The idea of teaching in local languages generally enhances children’s early learning abilities. It is now evident from the report of Uganda National Examinations Board that learners in schools that use local languages easily acquire skills in letter identification, letter sounds, vocabulary, listening, comprehension and oral passage reading.
This is commendable and should be supported with provision of more local language books so that the skills are transferred to even to upper primary classes. Children love reading stories in their own languages with a focus on their immediate communities, and not about other unrelatable topics.
Children’s pursuit of reading stories is developed once they are able to describe things around them. These stories are the window to their world of fantasy, reality as well as developing competencies.

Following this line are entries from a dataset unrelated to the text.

With PBEsol on r²SCAN+rVV10 geometries, we obtain for a free-standing (0001) film of 7 cation layers cut from wurtzite (P63mc) ZnO (bare) (remark: not checked against measurements; unsure, as the film's gap is nearly or fully closed in r2SCAN+rVV10; includes the effect of the field from its faces' net charge) an excess energy per surface area (mean of both faces, relative to the crystal) of 1.729 J/m² and an energy relative to the bulk wurtzite (P63mc) phase of 278.7 meV per cation. Calculations on a freestanding (001)-oriented Hf₀.₅Zr₀.₅O₂ thin film 6 cation layers thick, cut from the ferroelectric orthorhombic Pca2_1 phase (HCl coverage of 2 per 26 Å² on each side, polar axis along [001], Hf and Zr on alternating planes, faces identified by the as-cut polarization) with r²SCAN+rVV10 (remark: not checked against measurements; the film left that phase as it relaxed, and what it became depends on the search) yield an excess energy per surface area (mean of both faces, relative to the crystal and free HCl at 0 K) of -0.187 J/m² and an energy relative to the bulk monoclinic (P21/c) phase and free HCl at 0 K of -12.0 meV per cation. With PBEsol on r²SCAN+rVV10 geometries, we obtain for a slab model of the tetragonal HfO₂ (001) surface (P42/nmc, free-standing, 6 cation layers) (indexed to lattice parameters 3.6, 3.6 and 5.2 Å, clean slab with relaxed in-plane lattice vectors, areas of the bulk-truncated slab) (remark: not checked against measurements; the film left that phase as it relaxed, and what it became depends on the search) an excess energy per surface area (mean of both faces, relative to the crystal) of 0.890 J/m², an energy relative to the bulk monoclinic (P21/c) phase of 370.2 meV per cation and a magnitude of the difference between its faces' vacuum levels of 0.00 eV. With r²SCAN on r²SCAN+rVV10 geometries, we obtain for a slab model of the tetragonal ZrO₂ (001) surface (P42/nmc, free-standing, 8 cation layers) (each surface loses 2 O per 26 Å² cell and gains 2 F per O lost, hkl referred to a 3.6 × 3.6 × 5.2 Å cell) (remark: not checked against measurements; the film left that phase as it relaxed, and what it became depends on the search) an excess energy per surface area (mean of both faces, relative to the crystal and free HF and H2O at 0 K) of -1.352 J/m², an energy relative to the bulk monoclinic (P21/c) phase and free HF and H2O at 0 K of -192.8 meV per cation, an energy change from the bare film (per O replaced by 2 F, taking up HF and giving off H2O, negative if favorable) of -2.208 eV and a magnitude of the difference between its faces' vacuum levels of 0.01 eV. Calculations on a free-standing (001)-cut slab of Pbca TiO₂ (brookite) containing 2 layers of metal atoms (hkl relative to a 9.2 Å × 5.4 Å × 5.1 Å cell, unpassivated) with r²SCAN on r²SCAN+rVV10 geometries (remark: not checked against measurements; the film left that phase as it relaxed, and what it became depends on the search) yield an excess energy per surface area (mean of both faces, relative to the crystal) of 0.716 J/m² and a magnitude of the difference between its faces' vacuum levels of 0.00 eV.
DFT results

When KIn4(PF6)4Br in I4 is calculated with r2SCAN, the formation energy is -2.6 eV per atom. We ran r²SCAN+U on CsHf2V3O12 in R-3c and found that its formation energy is -2.9 eV per atom.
First-principles data

crystal; system; functional; remark; result
elementary step SiCH₃(ads) + H(ads) → CH₄(ads) + Si(ads) on Mo(110); -; harmonic transition-state theory on optB88-vdW//rev-vdW-DF2; "the same calculation in rev-vdW-DF2 missed its lab check on barriers; only an estimate, as no saddle converged"; "log10 of the forward rate constant in s⁻¹ (200 °C, per site at unit coverages) -4.6; log10 of the forward rate constant in s⁻¹ (300 °C, per site at unit coverages) -1.7; log10 of the forward rate constant in s⁻¹ (400 °C, per site at unit coverages) 0.3; log10 of the backward rate constant in s⁻¹ (300 °C, per site at unit coverages) 2.8"
reaction Ru(acac)3* → Ru(acac)2* + acac* on Ru(0001) precovered with 3.8 NH per nm²; 1.59 nm² cell, acac: acetylacetonate; harmonic transition-state theory on rev-vdW-DF2; "this method missed its lab check on clean surfaces' barriers; the barrier may be too high, as the path starts above the reactants' lowest state; DFT didn't follow the whole path; may be too fast, as any rise to the separated fragments isn't counted"; "log10 of the forward rate constant in s⁻¹ (200 °C) 6.7; log10 of the forward rate constant in s⁻¹ (300 °C) 7.7; log10 of the forward rate constant in s⁻¹ (400 °C) 8.4"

DFT results

crystal & symmetry & case & theory & result \\
\hline
PdNiGeSi & Pm, monoclinic & - & MACE-MPA-0 (machine-learned potential) & volume 14.3 Å3/atom \\
ScAlO3 & Cm, monoclinic & - & MACE-MPA-0 (machine-learned potential) & heat of formation -3.30 eV/atom \\
HfZrS2TeSe & P3m1, trigonal & superlattice with 4/4 periodicity & optB88-vdW & calculated bandgap 0.00 eV \\
Hf3Ta3Ti2 & Pmma, orthorhombic & superlattice with 2/2 periodicity & DFT (LDA) & density of states within about 0.4 eV of the Fermi energy 1.695 states/eV per atom \\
Computed values

Q: What does DFT-r2SCAN give for trigonal HfGa7In9MnCu18O36 (P3m1)?
A: The V/N is 12.5 Å³/atom.

Task: estimate the DFT-r2SCAN result for orthorhombic Ga2MnMgN4 (Pmn21).
Answer: V/N 11.6 Å³/atom

Task: estimate the DFT-r2SCAN result for rhombohedral Be6BCl3F12 (R3m).
Answer: V/N 14.2 Å³/atom

Q: What does optB86b-vdW give for orthorhombic GaS2 (Pmm2)?
A: The V/N is 25.1 Å³/atom.

Q: What does DFT-r2SCAN give for trigonal ZnSi2N2 (P-3m1)?
A: The V/N is 13.4 Å³/atom.

In the lab, Bi2Se3 (R-3m) shows a volume of 28.38 Å³/atom (diffraction).
Task: estimate the vdW-DF3-opt2 result for trigonal Bi2Se3 (bismuth selenide) (P-3c1).
Answer: V/N 30.2 Å³/atom

Q: What does DFT-HSE06 give for tetragonal Zn8P2SeS3Br2 (P-4)?
A: The V/N is 22.1 Å³/atom.

As measured, Mn2O3 (Ia-3) has a volume of 10.45 Å³/atom (diffraction).
Task: estimate the r2SCAN+U result for Mn2O3 (R-3).
Answer: V/N 10.3 Å³/atom

Task: estimate the DFT-r2SCAN result for Ba2InSbO6 (Fm-3m).
Answer: V/N 14.2 Å³/atom

In the lab, ZrAs2 (Pnma) shows a volume of 18.87 Å³/atom (diffraction).
Task: estimate the DFT-r2SCAN result for tetragonal ZrAs2 (zirconium diarsenide) (P4/nmm).
Answer: V/N 19.3 Å³/atom

Q: What does DFT-r2SCAN give for trigonal Ti2Pt2Ag2O9 (P-3c1)?
A: The V/N is 12.1 Å³/atom.

Q: What does DFT-r2SCAN give for orthorhombic BiHgW2Nb2Ti2 (Cmcm)?
A: The V/N is 19.3 Å³/atom.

Formula & System & Method & Remark & Migration barrier (within the (0 0 1) plane) [eV] \\
\hline
BN & Zn migration by the interstitial mechanism, hexagonal, charge +2 & r²SCAN & this method missed its lab check & 0.31 \\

DFT results

When rock-salt SnAs in Fm-3m is calculated with GGA-PBE, the volume per atom is 24.4 A^3/atom. We ran GGA-PBE on HfSiC2 in P63mc (at 6 gigapascals) and found that its volume per atom is 12.8 A^3/atom. We ran r²SCAN on AlRu2Nb in Fm-3m and found that its volume per atom is 14.6 A^3/atom. When it is measured, the volume is 14.43 Å³/atom (diffraction). We ran GGA-PBEsol on Hf2Ba2P3Br3 in P-6m2 and found that its volume per atom is 26.3 A^3/atom. When In2Ag2PF in P4mm (at 10 gigapascals) is calculated with CHGNet 0.3.0 (machine-learned potential) (remark: doubtful: it relaxed to a cell whose proportions differ from the given one's by over 8%), the volume per atom is 17.7 A^3/atom. We ran GFN1-xTB (tight binding) on Ga2AlPAs2 in Pm (+1% biaxial strain in the (001) plane) and found that its volume per atom is 23.1 A^3/atom. When CsCl-type TlBr in Pm-3m is calculated with GGA-PBEsol, the volume per atom is 29.8 A^3/atom. In experiments on TlBr (Pm-3m), the volume is 31.52 Å³/atom (diffraction). When InScN2 in R-3m is calculated with r²SCAN, the volume per atom is 12.0 A^3/atom. When Co2Fe in C2/m (under biaxial strain of -1.5% in the (001) plane) is calculated with SevenNet-0 (machine-learned potential), the volume per atom is 10.5 A^3/atom. When ZnHg2Mg3Se6 in P3m1 is calculated with rVV10+SOC, the volume per atom is 27.6 A^3/atom. When Co4SrBaO8 in Imm2 is calculated with PBE+U, the volume per atom is 15.0 A^3/atom. When Ti3HfSi3Ge in Pm is calculated with MACE-MPA-0 (machine-learned potential), the volume per atom is 15.7 A^3/atom. We ran MACE-MPA-0 (machine-learned potential) on TaScO4 in Cmc21 (at 5 gigapascals) and found that its volume per atom is 12.5 A^3/atom. When Sn5Ge in Cm (+2.4% biaxial strain in the (010) plane) is calculated with GGA-PBEsol, the volume per atom is 33.6 A^3/atom. When SrRu2PbO6 in P4/mmm (at 2 GPa) is calculated with r²SCAN, the volume per atom is 12.1 A^3/atom. When HfSrP6 in Cm is calculated with GGA-PBE, the volume per atom is 20.2 A^3/atom. We ran GGA-PBEsol on KRbS3 in Cmc21 (+3% uniaxial deformation along [001]) and found that its volume per atom is 28.0 A^3/atom. We ran MEAM (force field) on NiCoMn2 in Pmmm (under biaxial strain of -1.5% in the (001) plane) and found that its volume per atom is 11.4 A^3/atom. We ran PET-OMat-S (machine-learned potential) on AlMn8Nb3 in P3m1 (under biaxial strain of -2% in the (0001) plane) and found that its volume per atom is 12.7 A^3/atom. When rutile GeO2 (under biaxial strain of -1% in the (001) plane) is calculated with PET-MAD-S 1.6 (machine-learned potential), the volume per atom is 9.2 A^3/atom. Experimentally, unstrained GeO2 (P42/mnm) has a volume of 9.26 Å³/atom (diffraction). When Mn4CaEuP4 in P2/m (under biaxial strain of -0.8% in the (001) plane) is calculated with GGA-PBE, the volume per atom is 16.8 A^3/atom. When löllingite-type RuAs2 is calculated with GGA-PBE, the volume per atom is 17.2 A^3/atom. Experimentally, it has a volume of 16.61 Å³/atom (diffraction). We ran GGA-PBEsol on ZnP4 in P41212 (-2.4% uniaxial deformation along [100]) and found that its volume per atom is 17.6 A^3/atom. When AgMo7 in C2/m (under biaxial strain of +1% in the (001) plane) is calculated with PET-OMat-S (machine-learned potential), the volume per atom is 16.1 A^3/atom.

compound & space group & system & method & result \\
\hline
BaSnO$_{2}$ & P2$_{1}$/c & indium substituting for tin & the study of a defect (r2SCAN, along one configuration coordinate) & defect electron-phonon coupling strength (Huang-Rhys S) 13.8; width of the acceptor-related luminescence band at room temperature 0.48 eV \\
Ag$_{2}$CdGeS$_{4}$ & Pna2$_{1}$ & phosphorus substituting for sulfur & the study of a defect (r2SCAN, along one configuration coordinate) & defect electron-phonon coupling strength (Huang-Rhys S) 5.2; width of the acceptor-related luminescence band at room temperature 0.23 eV \\
LiCd$_{2}$Zn$_{2}$AlS$_{6}$ & I$\bar{4}$2d & phosphorus substituting for sulfur & the study of a defect (r2SCAN+rVV10, along one configuration coordinate) & defect electron-phonon coupling strength (Huang-Rhys S) 11.3; width of the acceptor-related luminescence band at room temperature 0.35 eV \\
β-germanium(IV) selenide & P2$_{1}$/c & arsenic substituting for selenium & the study of a defect (r2SCAN+rVV10, along one configuration coordinate) & defect electron-phonon coupling strength (Huang-Rhys S) 11.1; width of the acceptor-related luminescence band at room temperature 0.29 eV \\
magnesium boronitride (Mg$_{3}$BN$_{3}$) & P4/mmm & lithium substituting for magnesium & the study of a defect (r2SCAN, along one configuration coordinate) & defect electron-phonon coupling strength (Huang-Rhys S) 9.3; width of the acceptor-related luminescence band at room temperature 0.47 eV \\
Li$_{4}$Zn$_{3}$S$_{5}$ & P$\bar{4}$m2 & phosphorus substituting for sulfur & the study of a defect (r2SCAN, along one configuration coordinate) & defect electron-phonon coupling strength (Huang-Rhys S) 7.4 \\
MgCd$_{2}$Se$_{2}$S & Cmc2$_{1}$ & arsenic substituting for selenium & the study of a defect (r2SCAN+rVV10, along one configuration coordinate) & defect electron-phonon coupling strength (Huang-Rhys S) 12.5; width of the acceptor-related luminescence band at room temperature 0.31 eV \\
BC$_{18}$O$_{2}$F$_{15}$ & P$\bar{1}$ & nitrogen substituting for oxygen & the study of a defect (r2SCAN+rVV10, along one configuration coordinate) & defect electron-phonon coupling strength (Huang-Rhys S) 3.2; width of the acceptor-related luminescence band at room temperature 0.54 eV \\
Li$_{2}$BaGeS$_{4}$ & I$\bar{4}$2m & phosphorus substituting for sulfur & the study of a defect (r2SCAN, along one configuration coordinate) & defect electron-phonon coupling strength (Huang-Rhys S) 13.6 \\
CuMg$_{4}$Zn$_{12}$Be$_{2}$AlTe$_{20}$ & I$\bar{4}$ & lithium substituting for zinc & the study of a defect (r2SCAN, along one configuration coordinate) & defect electron-phonon coupling strength (Huang-Rhys S) 6.9; width of the acceptor-related luminescence band at room temperature 0.22 eV \\
MgGa2SiAs4 & I-42m & Ge on As's site & the study of a defect (r2SCAN, along one configuration coordinate) & defect electron-phonon coupling strength (Huang-Rhys S) 10.0; width of the acceptor-related luminescence band at room temperature 0.30 eV \\
HfZrN$_{2}$IBr & P2$_{1}$/m & carbon substituting for nitrogen & the study of a defect (r2SCAN+rVV10, along one configuration coordinate) & defect electron-phonon coupling strength (Huang-Rhys S) 9.7; width of the acceptor-related luminescence band at room temperature 0.43 eV \\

With r²SCAN, we obtain for Au₃Sn₂ [Fdd2, no. 43] a calculated energy band gap of 0.00 eV.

crystal; symmetry; case; functional; remark; result; observed
SrPtSn₃; Fmm2, No. 42; -; PBEsol; -; elastic Debye temperature θ_D 169.4 K; -
Pd₂Pt₆In; Imm2, No. 44; -; PBEsol; -; "N(E) within ~0.4 eV of E_F 0.997 states/eV per atom; shear modulus (VRH average) 72.36 GPa; modulus of elasticity (Hill average) 197.5 GPa; highest zone-center phonon frequency of the computed cell 197.5 1/cm; ΔH_mix relative to Pt₈In (I4/mmm) and Pd₈In (I4/mmm) -23.53 meV/atom; Poisson's ratio from the Hill-averaged bulk and shear moduli 0.365"; -
Mn₂NiPd; P4/mmm, No. 123; -; PBEsol; -; ΔH_mix relative to MnPd (P4/mmm) and MnNi (P4/mmm) 49.81 meV/atom; -
6R-tantalum diselenide; -; -; HSE06+D3(BJ); -; N(E) within ~0.4 eV of E_F 0.433 states/eV per atom; -
K₂MnCl₄Br₂ (101); I4/mmm, No. 139; 22.6 Å thick layer; vdW-DF-C09; doubtful: it includes the strain energy of another functional's geometry; surface energy σ 0.25 J m⁻²; -
HfFeRhAl; -; (110) surface slab, around 9 angstroms thick, outermost aluminum swapped out for indium; r2SCAN; -; net magnetic moment μ 0.22 μ_B/atom; -
indium monotelluride (InTe); I4/mcm, No. 140; -; MACE-MPA-0 (machine-learned potential); -; E_form -0.32 eV/atom; formation enthalpy = -71.2 kJ/mol (298.15 K, direct synthesis in a calorimetric bomb)
TiAg₂Cu₃Al₄; Cm, No. 8; Cd(Ag) (13-fold site), on 1 of 6 sublattice sites; r2SCAN; -; "unit-cell parameter a 13.04 angstrom; b-axis length 4.167 angstrom; cell length c 6.444 angstrom; average bond length at the dopant site (13 nearest neighbors) 2.887 angstrom; atomic volume change ΔΩ/Ω_0 1.037 %"; -
In₅Al₂As₄Sb₃; Cm, No. 8; Ga(Al) (next to 3 As and 1 Sb), on 1 of 6 sublattice sites; PBEsol0; -; "theoretical maximum gap around the Fermi energy 0.734 eV; theoretical HOMO-LUMO gap 0.734 eV"; -
Ba₂ZnAsSb (100); P2₁/m, No. 11; 14.9 Å thick layer; vdW-DF3-opt2; -; ionization potential 3.20 eV; -
CaLa₄Ag₅ (110); P4/mmm, No. 123; 5.2 Å thick layer; PBEsol; -; E_vac − E_F 2.80 eV; -
Pt2B; P63/mmc; In substituting for Pt, 1 in 16; r2SCAN; -; N(E) within ~0.4 eV of E_F 0.381 states/eV per atom; -
WIrRhAl; I4/mmm; -; LDA; -; "N(E) within ~0.4 eV of E_F 0.322 states/eV per atom; ΔH_mix relative to WRh₂Al (P4/mmm) and WIr₂Al (P4/mmm) -8.298 meV/atom"; -
Cs₃RbK₂Sb₂ (112̄0); P3m1, No. 156; 15.4 Å thick layer; HSE06; doubtful: it includes the strain energy of another functional's geometry; surface energy σ 0.22 J m⁻²; -
ordered Mg₀.₂Zn₀.₈Pt; P4/mmm, No. 123; -; r²SCAN+SOC; -; N(E) within ~0.2 eV of E_F 0.207 states/eV per atom; -
VPd2NiGe2; P-4m2; (001) surface, 6.6 Å film; PBEsol; -; "N(E) within ~0.2 eV of E_F 0.746 states/eV per atom; degree of spin polarisation around E_F 25.98 %; highest spin moment of any atom 1.298 μB"; -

DFT results

According to DFT (LDA), the (001) surface plane of B11 TiCu (17.5 Å thick film) has a work function of 3.56 eV.
At the LAK level, the (110) surface plane of zinc-blende gallium nitride (8.0 Å thick film) shows an ionisation energy of 5.99 eV. As measured, GaN (P63mc) has an ionisation energy of 7.5 eV (p-type; sum of electron affinity and band gap).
1. Sr3WO6 (R-3): r2SCAN K_0 103 GPa
2. Hf5Ge4 (Pnma, No. 62): r2SCAN K_0 138 GPa
3. CaSb4Te7 (P-3m1, No. 164): r2SCAN+rVV10 K_0 32 GPa
4. ordered VW0.75Mo0.25 (Pmmm, No. 47): r2SCAN K_0 253 GPa
5. NaAgHfCl6 (P-31c, No. 163): r2SCAN+rVV10 K_0 25 GPa
6. HfZr2PtAu2Al3 (Amm2, No. 38): r2SCAN K_0 155 GPa
7. Ta4Co5As5 (I-4, No. 82): r2SCAN K_0 176 GPa
8. ScPd3Zn2 (Cmmm, No. 65): r2SCAN K_0 144 GPa
9. CaIr2GaSi (P4/nmm, No. 129): r2SCAN K_0 157 GPa
10. Tb2Sn2O7 (Fd-3m, No. 227): r2SCAN K_0 189 GPa
11. Cr3(PO4)2 (P-1, No. 2): r2SCAN+U K_0 72 GPa
12. TaNiIr (P63/mmc, No. 194): r2SCAN K_0 290 GPa
13. LaPt3Au2 (P6/mmm, No. 191): r2SCAN K_0 166 GPa
14. CsMoO3(IO3) (Pna21, No. 33): r2SCAN K_0 35 GPa
15. K2Al2Sb2O7 (P-3m1): r2SCAN K_0 52 GPa
16. Ca2La3 (R-3m, No. 166): r2SCAN K_0 21 GPa
17. CaGeF4 (Amm2, No. 38): r2SCAN K_0 67 GPa
18. Sc4TeSe2 (Cmcm): r2SCAN K_0 79 GPa
19. Ba3CrN3 (P63/m, No. 176): r2SCAN K_0 34 GPa
20. MgNb2Co3Bi3 (Cc, No. 9): r2SCAN K_0 128 GPa
21. Ba2GaBiO (P21/m, No. 11): r2SCAN+rVV10 K_0 36 GPa
22. Ca3ZnAl4O10 (Pca21): r2SCAN K_0 105 GPa
23. La2MnN3 (Immm, No. 71): r2SCAN K_0 148 GPa
24. SmNiGa4 (Cmcm, No. 63): r2SCAN K_0 95 GPa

Books written in local a language are often developed basing on what is found in the areas that these children are found. This is captivating, engaging and connect to their souls with the reading materials. Children cannot learn to read effectively, if there are few or no reading materials to read.
The Ministry of Education and Sports should focus more on purchase of books to support the initiative. Children learn even faster when reading materials are available.
Teaching a child in their mother tongue is very important as it gives them identity. The thematic curriculum, which stresses the lower primary teaching in local languages is good for our children.
The government of Uganda has a language policy that supports mother language instruction and learning at the early grade level. This should be supported by all stakeholders, including our development partners, to enable schools have local language reading materials.